From the web page about matchings and posets, list the four classes of combinatorial objects between which bijections were given in the work that inspired the authors.

● READING PASSAGE:
──────────────────────────────
Anders Claesson ; Svante Linusson - $n!$ matchings, $n!$ posets (extended abstract)

dmtcs:2817 - Discrete Mathematics & Theoretical Computer Science, January 1, 2010, DMTCS Proceedings vol. AN, 22nd International Conference on Formal Power Series and Algebraic Combinatorics (FPSAC 2010) - https://doi.org/10.46298/dmtcs.2817
$n!$ matchings, $n!$ posets (extended abstract)Article

Authors: Anders Claesson 1; Svante Linusson 2

  • 1 The Mathematics Institute, Reyjavik University
  • 2 Department of Mathematics

We show that there are $n!$ matchings on $2n$ points without, so called, left (neighbor) nestings. We also define a set of naturally labelled $(2+2)$-free posets, and show that there are $n!$ such posets on $n$ elements. Our work was inspired by Bousquet-Mélou, Claesson, Dukes and Kitaev [J. Combin. Theory Ser. A. 117 (2010) 884―909]. They gave bijections between four classes of combinatorial objects: matchings with no neighbor nestings (due to Stoimenow), unlabelled $(2+2)$-free posets, permutations avoiding a specific pattern, and so called ascent sequences. We believe that certain statistics on our matchings and posets could generalize the work of Bousquet-Mélou et al. and we make a conjecture to that effect. We also identify natural subsets of matchings and posets that are equinumerous to the class of unlabeled $(2+2)$-free posets. We give bijections that show the equivalence of (neighbor) restrictions on nesting arcs with (neighbor) restrictions on crossing arcs. These bijections are thought to be of independent interest. One of the bijections maps via certain upper-triangular integer matrices that have recently been studied by Dukes and Parviainen [Electron. J. Combin. 17 (2010) #R53].


Volume: DMTCS Proceedings vol. AN, 22nd International Conference on Formal Power Series and Algebraic Combinatorics (FPSAC 2010)
──────────────────────────────
● RECORDS:
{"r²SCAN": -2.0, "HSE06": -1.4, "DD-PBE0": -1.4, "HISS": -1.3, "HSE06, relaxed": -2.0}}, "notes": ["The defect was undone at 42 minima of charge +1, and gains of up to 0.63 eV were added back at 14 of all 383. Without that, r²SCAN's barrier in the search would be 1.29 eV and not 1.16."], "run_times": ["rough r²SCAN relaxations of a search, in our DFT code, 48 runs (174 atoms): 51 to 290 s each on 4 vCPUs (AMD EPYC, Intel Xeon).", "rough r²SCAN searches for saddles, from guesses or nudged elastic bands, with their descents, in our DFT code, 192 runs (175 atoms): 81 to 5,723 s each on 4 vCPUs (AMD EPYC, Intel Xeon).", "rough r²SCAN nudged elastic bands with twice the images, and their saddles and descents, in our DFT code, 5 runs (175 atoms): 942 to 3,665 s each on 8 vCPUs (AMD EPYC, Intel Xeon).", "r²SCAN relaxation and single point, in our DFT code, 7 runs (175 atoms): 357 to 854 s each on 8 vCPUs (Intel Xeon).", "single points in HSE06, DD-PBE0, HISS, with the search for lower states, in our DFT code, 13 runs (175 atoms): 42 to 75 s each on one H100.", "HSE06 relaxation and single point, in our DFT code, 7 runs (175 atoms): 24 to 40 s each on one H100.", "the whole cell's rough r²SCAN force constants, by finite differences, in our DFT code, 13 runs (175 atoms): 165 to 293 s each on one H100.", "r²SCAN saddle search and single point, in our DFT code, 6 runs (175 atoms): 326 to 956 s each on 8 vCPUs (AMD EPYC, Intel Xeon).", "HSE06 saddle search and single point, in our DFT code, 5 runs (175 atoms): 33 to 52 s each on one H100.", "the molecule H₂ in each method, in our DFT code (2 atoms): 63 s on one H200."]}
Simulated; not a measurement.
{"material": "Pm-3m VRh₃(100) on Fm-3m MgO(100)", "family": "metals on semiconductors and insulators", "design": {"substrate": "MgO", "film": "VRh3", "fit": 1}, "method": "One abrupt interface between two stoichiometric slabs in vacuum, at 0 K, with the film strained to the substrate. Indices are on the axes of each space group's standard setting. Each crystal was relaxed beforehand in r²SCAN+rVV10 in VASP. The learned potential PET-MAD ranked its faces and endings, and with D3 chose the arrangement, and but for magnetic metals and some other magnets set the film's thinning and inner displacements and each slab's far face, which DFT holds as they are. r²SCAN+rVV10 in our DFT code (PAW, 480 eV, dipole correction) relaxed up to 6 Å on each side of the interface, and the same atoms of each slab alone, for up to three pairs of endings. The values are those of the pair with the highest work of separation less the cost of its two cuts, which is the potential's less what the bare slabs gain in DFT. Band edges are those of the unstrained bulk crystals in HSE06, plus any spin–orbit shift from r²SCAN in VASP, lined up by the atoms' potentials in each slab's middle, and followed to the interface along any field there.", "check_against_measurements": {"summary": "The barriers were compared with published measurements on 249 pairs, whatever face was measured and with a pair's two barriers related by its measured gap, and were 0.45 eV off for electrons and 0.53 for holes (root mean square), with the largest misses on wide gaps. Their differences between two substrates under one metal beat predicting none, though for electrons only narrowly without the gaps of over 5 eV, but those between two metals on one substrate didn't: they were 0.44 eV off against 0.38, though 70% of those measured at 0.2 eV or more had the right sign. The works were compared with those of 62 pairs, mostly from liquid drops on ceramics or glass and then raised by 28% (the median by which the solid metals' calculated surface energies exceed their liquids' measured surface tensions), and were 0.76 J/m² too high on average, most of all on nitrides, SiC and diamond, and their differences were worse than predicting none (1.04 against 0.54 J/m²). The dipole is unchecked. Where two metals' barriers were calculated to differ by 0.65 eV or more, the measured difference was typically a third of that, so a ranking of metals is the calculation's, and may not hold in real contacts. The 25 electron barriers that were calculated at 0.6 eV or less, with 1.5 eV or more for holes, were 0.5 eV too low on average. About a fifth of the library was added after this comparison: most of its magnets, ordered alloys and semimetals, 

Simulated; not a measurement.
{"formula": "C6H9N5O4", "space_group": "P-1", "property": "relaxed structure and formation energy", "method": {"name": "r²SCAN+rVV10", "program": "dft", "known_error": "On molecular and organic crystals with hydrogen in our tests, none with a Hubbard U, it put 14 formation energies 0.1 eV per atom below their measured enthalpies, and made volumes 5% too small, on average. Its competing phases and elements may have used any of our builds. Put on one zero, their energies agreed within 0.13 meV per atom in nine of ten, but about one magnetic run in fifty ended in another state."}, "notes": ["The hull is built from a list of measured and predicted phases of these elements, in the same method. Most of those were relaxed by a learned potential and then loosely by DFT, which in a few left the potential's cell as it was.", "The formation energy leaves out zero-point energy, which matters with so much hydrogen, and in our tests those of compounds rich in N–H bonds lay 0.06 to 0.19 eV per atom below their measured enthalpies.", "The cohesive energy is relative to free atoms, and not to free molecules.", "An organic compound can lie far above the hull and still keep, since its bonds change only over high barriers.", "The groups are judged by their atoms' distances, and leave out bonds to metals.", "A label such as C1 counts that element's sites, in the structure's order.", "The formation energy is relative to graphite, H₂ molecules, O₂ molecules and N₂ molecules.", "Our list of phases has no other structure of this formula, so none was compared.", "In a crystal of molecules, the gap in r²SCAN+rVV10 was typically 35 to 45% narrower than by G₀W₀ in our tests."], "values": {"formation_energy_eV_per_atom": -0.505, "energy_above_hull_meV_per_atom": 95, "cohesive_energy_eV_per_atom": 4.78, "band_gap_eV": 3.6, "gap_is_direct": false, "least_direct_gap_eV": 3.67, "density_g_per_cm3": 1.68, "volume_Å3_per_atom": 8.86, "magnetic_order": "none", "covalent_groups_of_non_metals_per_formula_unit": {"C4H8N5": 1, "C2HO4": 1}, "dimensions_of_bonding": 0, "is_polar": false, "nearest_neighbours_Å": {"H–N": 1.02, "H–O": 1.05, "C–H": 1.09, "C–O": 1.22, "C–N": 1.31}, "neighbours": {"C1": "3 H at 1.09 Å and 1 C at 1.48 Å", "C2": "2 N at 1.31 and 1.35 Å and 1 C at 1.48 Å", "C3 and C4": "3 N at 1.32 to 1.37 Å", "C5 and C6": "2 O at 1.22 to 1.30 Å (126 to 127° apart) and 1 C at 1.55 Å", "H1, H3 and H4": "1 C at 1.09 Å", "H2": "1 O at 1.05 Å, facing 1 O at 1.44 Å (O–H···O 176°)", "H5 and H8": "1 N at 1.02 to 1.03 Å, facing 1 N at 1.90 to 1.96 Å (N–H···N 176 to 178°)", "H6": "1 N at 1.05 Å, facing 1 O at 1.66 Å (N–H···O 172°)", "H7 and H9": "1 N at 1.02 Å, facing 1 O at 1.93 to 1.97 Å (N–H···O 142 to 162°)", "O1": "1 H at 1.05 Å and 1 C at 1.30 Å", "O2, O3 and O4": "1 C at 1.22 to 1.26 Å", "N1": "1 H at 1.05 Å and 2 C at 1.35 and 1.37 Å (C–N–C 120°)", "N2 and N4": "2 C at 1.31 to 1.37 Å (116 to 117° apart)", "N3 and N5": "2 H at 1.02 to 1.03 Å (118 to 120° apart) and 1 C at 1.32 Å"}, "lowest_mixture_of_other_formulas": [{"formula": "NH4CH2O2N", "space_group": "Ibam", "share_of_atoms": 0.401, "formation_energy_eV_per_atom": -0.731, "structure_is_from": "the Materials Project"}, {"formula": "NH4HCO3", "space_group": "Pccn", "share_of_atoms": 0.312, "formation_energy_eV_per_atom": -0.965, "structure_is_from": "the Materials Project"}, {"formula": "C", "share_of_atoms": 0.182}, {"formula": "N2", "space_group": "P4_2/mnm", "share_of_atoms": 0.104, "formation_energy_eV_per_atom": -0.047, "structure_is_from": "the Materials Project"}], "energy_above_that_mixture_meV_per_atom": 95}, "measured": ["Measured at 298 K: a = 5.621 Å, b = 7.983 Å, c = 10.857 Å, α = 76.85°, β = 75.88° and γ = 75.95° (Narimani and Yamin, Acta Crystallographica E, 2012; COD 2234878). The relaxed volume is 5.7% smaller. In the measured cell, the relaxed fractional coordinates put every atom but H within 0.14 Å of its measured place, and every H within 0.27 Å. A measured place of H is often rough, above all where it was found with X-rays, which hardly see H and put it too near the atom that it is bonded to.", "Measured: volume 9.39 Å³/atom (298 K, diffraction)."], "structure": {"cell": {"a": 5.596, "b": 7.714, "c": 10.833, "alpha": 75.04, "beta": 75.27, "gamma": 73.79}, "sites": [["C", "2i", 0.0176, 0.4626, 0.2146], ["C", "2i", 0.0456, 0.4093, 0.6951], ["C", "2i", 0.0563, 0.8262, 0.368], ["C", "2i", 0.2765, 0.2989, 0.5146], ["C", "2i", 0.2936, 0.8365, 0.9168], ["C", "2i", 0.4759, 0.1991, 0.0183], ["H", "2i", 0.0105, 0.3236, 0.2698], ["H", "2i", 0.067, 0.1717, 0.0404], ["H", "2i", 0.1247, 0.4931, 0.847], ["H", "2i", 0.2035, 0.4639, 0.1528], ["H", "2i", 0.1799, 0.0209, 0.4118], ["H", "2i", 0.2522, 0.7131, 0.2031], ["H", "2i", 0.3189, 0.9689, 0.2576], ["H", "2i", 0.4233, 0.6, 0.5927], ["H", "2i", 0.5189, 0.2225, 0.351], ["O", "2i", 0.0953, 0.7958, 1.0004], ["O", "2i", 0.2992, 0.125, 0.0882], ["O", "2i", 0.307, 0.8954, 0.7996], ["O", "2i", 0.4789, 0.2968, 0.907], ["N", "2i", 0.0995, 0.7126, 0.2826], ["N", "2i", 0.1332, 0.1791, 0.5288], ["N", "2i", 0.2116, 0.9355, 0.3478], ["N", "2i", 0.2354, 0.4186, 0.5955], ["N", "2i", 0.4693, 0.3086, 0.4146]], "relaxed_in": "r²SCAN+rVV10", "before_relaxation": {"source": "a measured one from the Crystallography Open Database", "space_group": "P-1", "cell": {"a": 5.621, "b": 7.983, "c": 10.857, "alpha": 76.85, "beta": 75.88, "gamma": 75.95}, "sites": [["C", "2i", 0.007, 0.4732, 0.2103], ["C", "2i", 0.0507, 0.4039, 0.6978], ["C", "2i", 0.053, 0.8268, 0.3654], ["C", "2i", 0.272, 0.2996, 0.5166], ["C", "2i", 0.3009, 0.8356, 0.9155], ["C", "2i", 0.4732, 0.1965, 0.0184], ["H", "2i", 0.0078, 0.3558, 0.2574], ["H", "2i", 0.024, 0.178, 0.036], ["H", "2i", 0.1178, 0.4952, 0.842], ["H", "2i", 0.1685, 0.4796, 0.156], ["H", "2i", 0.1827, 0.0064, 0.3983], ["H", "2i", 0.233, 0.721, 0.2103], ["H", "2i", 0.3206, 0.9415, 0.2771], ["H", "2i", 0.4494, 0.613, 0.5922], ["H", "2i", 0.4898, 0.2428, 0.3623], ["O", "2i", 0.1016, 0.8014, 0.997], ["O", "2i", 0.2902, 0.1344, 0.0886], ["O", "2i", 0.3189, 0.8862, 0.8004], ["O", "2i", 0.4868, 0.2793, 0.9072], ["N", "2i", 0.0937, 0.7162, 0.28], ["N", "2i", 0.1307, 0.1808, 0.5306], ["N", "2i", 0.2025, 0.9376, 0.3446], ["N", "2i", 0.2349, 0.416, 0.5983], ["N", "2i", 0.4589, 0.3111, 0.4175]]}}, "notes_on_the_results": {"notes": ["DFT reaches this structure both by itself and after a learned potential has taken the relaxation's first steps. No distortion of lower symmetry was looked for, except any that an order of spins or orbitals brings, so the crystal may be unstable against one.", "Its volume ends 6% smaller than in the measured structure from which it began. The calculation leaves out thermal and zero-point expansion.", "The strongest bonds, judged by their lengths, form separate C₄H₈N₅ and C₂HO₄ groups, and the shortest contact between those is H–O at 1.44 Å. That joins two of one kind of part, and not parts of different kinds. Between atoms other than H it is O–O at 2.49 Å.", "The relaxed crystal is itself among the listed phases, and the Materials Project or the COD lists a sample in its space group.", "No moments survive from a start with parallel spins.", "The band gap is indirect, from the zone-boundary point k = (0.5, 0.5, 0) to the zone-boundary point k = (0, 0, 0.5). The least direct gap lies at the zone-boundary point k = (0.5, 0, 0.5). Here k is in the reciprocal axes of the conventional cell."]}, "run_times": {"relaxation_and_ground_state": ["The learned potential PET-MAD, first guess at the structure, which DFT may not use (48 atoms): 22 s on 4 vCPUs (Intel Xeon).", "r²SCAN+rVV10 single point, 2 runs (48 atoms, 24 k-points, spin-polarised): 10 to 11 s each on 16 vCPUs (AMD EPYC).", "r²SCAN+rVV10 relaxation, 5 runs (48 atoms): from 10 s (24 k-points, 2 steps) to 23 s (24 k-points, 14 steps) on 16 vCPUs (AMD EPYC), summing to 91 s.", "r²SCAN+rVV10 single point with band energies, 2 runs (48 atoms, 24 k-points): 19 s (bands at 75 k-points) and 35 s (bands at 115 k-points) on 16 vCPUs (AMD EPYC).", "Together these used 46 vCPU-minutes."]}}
──────────────────────────────
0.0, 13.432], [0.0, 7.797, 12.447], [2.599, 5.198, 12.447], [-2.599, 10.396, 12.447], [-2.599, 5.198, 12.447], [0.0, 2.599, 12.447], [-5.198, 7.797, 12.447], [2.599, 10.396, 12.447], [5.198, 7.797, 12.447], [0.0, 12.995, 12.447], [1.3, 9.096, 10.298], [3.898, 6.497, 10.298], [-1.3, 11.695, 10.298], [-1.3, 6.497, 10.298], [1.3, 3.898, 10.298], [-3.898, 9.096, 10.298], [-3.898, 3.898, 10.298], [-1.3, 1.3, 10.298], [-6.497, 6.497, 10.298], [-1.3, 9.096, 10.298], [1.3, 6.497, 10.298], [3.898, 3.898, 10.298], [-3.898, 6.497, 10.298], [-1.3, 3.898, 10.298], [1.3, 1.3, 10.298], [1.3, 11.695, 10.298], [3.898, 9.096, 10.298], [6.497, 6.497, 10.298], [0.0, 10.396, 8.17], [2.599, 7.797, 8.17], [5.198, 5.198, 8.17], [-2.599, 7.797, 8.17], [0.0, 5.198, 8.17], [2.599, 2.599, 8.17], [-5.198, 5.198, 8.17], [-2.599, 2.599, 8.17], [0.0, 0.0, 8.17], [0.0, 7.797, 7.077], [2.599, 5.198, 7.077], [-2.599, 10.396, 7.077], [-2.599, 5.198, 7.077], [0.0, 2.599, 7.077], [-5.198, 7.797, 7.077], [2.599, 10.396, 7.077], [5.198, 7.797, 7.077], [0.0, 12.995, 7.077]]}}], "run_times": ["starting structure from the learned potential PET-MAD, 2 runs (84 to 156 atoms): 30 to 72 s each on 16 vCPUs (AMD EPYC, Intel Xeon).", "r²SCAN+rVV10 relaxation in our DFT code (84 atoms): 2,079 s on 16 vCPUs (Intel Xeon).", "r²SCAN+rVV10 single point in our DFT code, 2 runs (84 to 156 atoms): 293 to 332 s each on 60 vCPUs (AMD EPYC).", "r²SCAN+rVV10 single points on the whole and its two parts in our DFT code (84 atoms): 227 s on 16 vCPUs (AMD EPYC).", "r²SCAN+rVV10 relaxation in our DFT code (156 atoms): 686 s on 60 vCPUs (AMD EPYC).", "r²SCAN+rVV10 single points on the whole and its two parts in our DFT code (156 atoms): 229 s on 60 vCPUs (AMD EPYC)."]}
──────────────────────────────
● FINISHED TASK:
- matchings with no neighbor nestings (due to Stoimenow)
- unlabelled $(2+2)$-free posets
- permutations avoiding a specific pattern
- ascent sequences